[Opening EXCERPT TO READ section]
Of particular note are the faster than average Adobe Premiere Rush times compared to both the Galaxy S22 Ultra and other Android phones. It would make sense for Sony to FOCUS on speeding up the Xperia’s video encoding given the phone’s target market of content creators, even if it can’t match the iPhone’s raw power.
For storage, you get either 256GB if you’re in the U.K., or 512GB if you’re in the U.S. That’s more than you get by default with any other phone, which helps offset the Xperia’s cost a little.
If you want even more space or the ability to easily transfer data between different devices, Sony’s phone offers a microSD card slot in the SIM tray, with support for up to another terabyte of space. The SIM tray is also easily removable with just a fingernail (while still being watertight), which makes it incredibly convenient to switch between multiple SD cards if you’re filling them up with all your photos and video.
Sony Xperia 1 IV review: Battery and charging
The Xperia 1 IV comes with a well-sized 5,000 mAh battery, but after two hours watching YouTube over Wi-Fi, the battery life had dropped by 22%. That’s greater power consumption than the other phones I’ve tested using this method such as the Honor Magic4 Pro, which only lost 10% charge over two and a half hours.
Battery drain on the Xperia 1 IV likely has to do with the phone’s high display resolution. I imagine if you’re using the phone for less power-hungry purposes over the course of the day as well, you’ll easily make it home at night with power to spare if you charged the phone fully that morning.
The Xperia’s charging is harder to grade since Sony provides neither a charger nor a cable in the box. If you go for Sony’s own 30W fast charger, you can get 50% charge in 30 minutes according to the company’s estimates, which is acceptably fast for most users. Unfortunately, the charger will set you back another £50.
Sony Xperia 1 IV review: Software
Much of the Xperia’s interface, based on Android 12, looks like stock Android, which should suit most users. What you’re less likely to enjoy are all the extra apps Sony’s loaded onto the phone.
Some of these are cool like the Cinema Pro, Video Pro and Music Pro apps for more detailed video and audio recording, the Playstation App and Headphones App for connectivity with your Playstation and Sony headphones/earbuds, but other additions like Netflix and Bravia Core streaming apps, a couple of Amazon apps plus social media like and LinkedIn seem unnecessary.
One unique ability that Sony added to its version of Android are the multi-window and pop-up window ability which lets you split two apps or open a popover window for multitasking. I love using these Windows on tablets, and having them at my disposal on my phone can prove equally useful if you need to cross-reference some details without swapping back and forth using the normal app switcher.
Sony Xperia 1 IV review: Verdict
Sony made the Xperia 1 IV for a very specific audience of professional or amateur creators who are happy to pay the extra over regular flagship phones for a device with camera features you won’t find anywhere else. And that’s why the phone’s most unique abilities, like the telephoto camera, display and unique design choices are also the best parts of the Xperia 1 IV experience.
If these advanced hardware and software abilities don’t interest you, this definitely isn’t the phone for you. Not only will you pay far too much, but things like the weak battery life or the fingerprint sensor will drive you mad without any upside.
[Closing EXCERPT TO READ section]
### THE TASK
According to the Sony Xperia 1 IV review, by how much did the phone's battery life drop after two hours of watching YouTube over Wi-Fi? Please answer in a few words.
[Opening DATASET EXTRACT section]
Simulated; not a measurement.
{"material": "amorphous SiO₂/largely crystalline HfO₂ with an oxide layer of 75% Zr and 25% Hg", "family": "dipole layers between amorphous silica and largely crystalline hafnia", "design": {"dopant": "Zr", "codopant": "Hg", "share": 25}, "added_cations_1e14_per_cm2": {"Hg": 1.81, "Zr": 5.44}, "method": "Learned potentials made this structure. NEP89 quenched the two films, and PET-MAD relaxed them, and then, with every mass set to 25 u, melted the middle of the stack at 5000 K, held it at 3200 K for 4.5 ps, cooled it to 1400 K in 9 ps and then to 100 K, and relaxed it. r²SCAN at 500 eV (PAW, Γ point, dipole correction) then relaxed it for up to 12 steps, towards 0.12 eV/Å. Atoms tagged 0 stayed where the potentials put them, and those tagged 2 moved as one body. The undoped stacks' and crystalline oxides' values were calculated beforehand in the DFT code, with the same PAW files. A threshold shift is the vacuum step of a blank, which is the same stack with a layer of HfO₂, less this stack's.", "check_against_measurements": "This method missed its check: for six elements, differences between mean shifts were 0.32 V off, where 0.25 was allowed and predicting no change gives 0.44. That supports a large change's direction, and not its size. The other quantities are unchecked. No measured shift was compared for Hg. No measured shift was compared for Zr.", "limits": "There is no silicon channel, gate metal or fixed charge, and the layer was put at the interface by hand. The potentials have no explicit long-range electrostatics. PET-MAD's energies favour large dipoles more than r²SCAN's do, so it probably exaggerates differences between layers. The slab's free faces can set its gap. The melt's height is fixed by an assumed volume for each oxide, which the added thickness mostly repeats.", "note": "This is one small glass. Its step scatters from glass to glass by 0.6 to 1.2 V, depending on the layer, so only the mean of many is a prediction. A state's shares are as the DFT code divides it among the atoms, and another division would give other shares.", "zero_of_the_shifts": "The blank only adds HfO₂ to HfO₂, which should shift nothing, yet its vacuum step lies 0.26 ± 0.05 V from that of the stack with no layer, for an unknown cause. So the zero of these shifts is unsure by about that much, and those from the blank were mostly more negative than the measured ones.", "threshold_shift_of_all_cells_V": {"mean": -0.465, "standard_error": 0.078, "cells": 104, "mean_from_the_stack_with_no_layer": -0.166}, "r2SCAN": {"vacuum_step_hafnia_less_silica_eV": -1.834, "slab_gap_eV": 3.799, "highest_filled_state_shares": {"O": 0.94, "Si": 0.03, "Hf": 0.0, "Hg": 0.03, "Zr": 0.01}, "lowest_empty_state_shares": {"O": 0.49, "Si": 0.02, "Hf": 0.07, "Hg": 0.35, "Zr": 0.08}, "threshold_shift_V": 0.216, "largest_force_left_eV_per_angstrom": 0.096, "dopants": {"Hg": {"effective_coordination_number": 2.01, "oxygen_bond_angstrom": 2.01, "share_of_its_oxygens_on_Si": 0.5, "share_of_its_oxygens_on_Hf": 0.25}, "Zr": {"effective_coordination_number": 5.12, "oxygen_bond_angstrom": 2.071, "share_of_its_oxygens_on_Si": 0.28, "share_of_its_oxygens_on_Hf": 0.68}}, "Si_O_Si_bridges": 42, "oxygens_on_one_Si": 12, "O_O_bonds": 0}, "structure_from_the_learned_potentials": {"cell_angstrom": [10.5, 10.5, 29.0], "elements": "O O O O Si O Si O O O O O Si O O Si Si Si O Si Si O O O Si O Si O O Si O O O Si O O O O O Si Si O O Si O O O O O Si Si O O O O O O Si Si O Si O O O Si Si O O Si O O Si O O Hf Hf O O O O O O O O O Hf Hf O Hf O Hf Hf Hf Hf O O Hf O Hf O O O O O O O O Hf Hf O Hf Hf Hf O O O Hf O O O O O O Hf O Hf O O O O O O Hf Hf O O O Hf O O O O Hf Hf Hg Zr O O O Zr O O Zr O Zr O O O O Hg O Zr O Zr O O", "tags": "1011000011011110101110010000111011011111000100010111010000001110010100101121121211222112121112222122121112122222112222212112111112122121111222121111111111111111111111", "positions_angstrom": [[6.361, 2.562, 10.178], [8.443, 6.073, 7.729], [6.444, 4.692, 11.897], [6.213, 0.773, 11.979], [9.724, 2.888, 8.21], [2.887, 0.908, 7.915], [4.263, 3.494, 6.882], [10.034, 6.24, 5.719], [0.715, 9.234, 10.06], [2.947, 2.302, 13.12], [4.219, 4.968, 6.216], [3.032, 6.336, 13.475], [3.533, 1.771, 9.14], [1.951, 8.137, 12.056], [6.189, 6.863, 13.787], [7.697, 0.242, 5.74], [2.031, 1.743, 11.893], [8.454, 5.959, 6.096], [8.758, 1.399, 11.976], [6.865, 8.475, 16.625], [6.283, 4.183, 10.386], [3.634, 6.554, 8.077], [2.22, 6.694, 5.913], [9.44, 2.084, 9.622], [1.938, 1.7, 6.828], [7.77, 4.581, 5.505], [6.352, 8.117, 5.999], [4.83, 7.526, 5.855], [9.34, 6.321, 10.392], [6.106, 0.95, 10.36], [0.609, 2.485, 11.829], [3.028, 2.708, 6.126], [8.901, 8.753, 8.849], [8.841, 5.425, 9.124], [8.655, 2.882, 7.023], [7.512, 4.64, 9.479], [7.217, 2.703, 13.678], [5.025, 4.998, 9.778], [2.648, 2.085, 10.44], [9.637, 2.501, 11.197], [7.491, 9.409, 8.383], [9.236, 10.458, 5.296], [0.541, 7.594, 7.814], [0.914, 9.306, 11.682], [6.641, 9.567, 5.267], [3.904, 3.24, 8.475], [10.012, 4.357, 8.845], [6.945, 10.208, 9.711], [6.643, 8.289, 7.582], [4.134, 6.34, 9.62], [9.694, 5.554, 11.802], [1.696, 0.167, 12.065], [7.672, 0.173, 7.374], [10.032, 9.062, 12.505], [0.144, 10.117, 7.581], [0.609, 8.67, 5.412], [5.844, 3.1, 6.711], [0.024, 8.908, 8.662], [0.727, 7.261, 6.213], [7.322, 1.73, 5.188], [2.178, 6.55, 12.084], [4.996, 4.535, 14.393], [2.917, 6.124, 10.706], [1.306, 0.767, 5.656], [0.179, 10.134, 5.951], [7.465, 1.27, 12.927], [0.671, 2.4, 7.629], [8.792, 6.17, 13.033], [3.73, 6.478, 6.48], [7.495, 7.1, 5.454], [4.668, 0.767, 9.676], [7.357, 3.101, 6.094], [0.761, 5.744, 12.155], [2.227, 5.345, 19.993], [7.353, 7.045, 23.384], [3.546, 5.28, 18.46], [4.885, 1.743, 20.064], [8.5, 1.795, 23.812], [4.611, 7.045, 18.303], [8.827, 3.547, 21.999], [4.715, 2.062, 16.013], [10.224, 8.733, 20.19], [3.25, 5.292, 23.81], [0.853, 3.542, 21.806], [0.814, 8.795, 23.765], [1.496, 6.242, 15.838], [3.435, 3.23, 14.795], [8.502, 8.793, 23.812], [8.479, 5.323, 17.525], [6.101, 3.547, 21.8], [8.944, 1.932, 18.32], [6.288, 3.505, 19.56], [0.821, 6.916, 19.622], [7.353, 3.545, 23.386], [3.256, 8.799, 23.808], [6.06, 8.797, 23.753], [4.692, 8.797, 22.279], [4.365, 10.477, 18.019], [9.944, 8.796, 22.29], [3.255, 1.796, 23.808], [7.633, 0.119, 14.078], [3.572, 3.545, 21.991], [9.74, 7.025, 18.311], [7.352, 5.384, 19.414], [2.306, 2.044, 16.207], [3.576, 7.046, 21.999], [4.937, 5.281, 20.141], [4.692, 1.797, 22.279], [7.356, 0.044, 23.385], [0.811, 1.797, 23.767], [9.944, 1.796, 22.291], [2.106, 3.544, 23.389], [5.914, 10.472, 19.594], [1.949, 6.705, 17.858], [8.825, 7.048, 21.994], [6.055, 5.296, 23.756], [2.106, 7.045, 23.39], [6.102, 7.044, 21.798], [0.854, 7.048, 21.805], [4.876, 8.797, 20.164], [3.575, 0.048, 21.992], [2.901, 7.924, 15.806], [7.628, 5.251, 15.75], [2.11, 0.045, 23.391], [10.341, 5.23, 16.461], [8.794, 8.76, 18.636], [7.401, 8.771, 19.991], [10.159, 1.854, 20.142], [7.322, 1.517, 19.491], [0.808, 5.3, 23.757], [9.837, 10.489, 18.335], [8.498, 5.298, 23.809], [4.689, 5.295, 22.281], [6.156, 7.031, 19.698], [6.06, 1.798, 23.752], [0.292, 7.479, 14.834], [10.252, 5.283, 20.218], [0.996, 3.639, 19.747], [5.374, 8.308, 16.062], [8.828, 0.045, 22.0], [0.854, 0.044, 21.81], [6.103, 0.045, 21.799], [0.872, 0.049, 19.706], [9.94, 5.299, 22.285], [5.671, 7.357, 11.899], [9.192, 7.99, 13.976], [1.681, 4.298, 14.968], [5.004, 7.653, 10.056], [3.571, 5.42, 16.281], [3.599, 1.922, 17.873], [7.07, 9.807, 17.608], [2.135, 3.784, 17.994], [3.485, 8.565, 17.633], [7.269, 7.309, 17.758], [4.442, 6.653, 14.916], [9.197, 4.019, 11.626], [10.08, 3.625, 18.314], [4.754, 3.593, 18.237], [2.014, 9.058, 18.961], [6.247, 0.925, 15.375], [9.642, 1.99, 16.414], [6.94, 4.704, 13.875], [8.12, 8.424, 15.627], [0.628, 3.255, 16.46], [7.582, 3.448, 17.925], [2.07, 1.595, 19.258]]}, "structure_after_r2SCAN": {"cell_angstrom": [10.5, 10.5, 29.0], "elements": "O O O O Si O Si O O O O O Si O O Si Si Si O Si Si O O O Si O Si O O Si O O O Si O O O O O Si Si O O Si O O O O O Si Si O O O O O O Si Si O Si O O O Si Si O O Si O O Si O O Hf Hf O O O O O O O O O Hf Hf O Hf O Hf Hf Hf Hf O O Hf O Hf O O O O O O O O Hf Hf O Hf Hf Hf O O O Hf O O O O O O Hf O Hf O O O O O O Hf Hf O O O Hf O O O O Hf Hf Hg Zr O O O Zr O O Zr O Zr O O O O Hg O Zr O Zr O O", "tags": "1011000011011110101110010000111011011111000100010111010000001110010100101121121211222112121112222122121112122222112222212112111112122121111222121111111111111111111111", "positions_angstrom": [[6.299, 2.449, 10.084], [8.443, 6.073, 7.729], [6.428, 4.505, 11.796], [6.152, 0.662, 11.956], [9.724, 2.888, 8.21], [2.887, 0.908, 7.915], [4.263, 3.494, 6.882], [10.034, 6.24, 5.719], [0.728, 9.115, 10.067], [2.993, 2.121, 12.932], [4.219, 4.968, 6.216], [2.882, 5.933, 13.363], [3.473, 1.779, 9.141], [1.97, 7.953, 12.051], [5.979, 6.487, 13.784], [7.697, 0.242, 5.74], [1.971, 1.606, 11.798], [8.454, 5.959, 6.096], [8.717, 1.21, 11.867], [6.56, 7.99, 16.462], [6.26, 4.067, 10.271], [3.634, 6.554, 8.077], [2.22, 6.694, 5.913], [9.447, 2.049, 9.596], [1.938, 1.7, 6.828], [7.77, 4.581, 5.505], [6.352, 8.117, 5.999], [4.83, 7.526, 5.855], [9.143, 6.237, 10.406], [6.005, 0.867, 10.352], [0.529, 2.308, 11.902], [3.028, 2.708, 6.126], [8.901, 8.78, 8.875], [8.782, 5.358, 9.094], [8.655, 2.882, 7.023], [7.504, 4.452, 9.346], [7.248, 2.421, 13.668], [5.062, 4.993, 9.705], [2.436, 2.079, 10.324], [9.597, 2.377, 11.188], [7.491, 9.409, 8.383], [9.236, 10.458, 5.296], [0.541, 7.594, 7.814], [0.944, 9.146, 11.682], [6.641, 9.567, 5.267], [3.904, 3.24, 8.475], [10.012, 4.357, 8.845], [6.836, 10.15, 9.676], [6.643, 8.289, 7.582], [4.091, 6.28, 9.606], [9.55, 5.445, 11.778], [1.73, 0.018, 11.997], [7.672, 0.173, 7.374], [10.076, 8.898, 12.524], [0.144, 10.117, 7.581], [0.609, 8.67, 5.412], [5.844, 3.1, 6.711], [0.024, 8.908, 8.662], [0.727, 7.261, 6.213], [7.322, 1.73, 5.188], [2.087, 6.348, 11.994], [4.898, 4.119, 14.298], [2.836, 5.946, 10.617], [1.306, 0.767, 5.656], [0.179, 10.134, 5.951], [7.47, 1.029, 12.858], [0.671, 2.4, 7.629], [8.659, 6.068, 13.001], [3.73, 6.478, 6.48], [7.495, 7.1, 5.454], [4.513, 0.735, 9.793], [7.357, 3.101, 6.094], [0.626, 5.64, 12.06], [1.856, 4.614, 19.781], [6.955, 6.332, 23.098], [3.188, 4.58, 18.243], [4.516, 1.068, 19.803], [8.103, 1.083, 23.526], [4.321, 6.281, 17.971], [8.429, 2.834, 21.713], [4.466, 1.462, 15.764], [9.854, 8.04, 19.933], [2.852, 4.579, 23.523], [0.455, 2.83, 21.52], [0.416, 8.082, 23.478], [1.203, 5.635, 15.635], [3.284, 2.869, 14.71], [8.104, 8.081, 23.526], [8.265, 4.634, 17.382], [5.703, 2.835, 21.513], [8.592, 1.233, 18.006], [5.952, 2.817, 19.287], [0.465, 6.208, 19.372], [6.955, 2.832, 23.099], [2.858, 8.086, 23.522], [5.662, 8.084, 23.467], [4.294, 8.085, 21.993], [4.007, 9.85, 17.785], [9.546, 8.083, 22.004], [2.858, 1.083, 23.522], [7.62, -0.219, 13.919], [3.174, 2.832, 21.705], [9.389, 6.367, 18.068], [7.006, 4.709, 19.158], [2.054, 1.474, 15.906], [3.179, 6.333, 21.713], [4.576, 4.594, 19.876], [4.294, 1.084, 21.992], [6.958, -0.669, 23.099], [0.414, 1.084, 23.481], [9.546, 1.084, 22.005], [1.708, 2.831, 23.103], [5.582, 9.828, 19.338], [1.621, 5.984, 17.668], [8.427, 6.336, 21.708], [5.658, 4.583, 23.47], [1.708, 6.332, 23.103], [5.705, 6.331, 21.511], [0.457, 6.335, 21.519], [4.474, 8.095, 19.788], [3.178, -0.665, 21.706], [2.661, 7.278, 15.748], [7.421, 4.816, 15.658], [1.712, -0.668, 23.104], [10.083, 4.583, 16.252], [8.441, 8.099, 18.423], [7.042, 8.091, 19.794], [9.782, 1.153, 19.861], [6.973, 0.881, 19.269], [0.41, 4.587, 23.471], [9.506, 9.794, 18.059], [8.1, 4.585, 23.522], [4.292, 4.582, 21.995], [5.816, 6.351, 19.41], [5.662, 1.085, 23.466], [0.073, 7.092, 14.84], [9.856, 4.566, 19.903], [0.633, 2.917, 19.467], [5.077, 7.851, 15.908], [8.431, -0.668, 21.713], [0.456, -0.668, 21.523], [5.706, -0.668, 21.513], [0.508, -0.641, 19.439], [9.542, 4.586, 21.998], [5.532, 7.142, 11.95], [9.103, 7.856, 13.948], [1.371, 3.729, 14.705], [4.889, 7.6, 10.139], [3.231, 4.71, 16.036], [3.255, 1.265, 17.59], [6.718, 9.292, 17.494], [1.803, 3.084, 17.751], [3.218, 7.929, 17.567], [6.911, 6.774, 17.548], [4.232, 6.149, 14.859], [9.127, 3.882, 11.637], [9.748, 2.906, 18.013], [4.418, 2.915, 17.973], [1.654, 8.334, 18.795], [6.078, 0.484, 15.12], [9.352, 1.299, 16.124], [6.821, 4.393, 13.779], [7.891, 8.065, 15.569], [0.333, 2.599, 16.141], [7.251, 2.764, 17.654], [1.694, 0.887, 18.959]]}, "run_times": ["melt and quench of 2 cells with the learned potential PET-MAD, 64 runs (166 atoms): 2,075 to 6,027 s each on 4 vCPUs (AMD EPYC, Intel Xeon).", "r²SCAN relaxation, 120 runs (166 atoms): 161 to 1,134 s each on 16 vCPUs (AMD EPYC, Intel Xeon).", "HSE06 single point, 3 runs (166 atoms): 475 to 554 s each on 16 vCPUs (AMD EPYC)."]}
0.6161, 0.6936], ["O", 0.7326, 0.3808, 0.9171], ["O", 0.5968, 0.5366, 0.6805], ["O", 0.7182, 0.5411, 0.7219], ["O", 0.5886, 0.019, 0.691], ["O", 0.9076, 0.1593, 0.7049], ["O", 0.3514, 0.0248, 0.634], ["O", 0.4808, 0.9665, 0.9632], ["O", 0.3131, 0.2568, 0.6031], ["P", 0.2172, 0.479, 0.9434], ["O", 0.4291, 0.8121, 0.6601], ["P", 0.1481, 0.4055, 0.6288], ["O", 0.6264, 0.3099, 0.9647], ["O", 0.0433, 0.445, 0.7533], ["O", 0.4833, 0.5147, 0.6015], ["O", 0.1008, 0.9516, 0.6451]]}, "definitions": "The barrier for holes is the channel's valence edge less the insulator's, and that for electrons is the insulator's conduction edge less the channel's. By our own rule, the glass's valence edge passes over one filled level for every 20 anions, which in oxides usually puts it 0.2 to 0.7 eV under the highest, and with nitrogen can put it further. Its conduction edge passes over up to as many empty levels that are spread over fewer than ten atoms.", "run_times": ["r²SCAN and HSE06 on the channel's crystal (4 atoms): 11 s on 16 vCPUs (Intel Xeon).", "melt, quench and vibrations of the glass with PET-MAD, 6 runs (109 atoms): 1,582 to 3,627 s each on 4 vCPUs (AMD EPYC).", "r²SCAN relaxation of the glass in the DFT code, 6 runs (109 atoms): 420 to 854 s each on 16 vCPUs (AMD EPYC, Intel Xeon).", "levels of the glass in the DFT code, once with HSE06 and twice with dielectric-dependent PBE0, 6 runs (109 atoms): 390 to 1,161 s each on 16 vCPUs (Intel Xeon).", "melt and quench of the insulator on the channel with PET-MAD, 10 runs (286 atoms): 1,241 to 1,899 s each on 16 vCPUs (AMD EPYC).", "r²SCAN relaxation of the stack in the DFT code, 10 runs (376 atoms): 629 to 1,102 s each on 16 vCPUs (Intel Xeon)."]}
[Closing DATASET EXTRACT section]
### SOLUTION TO THIS EXERCISE
By 22%.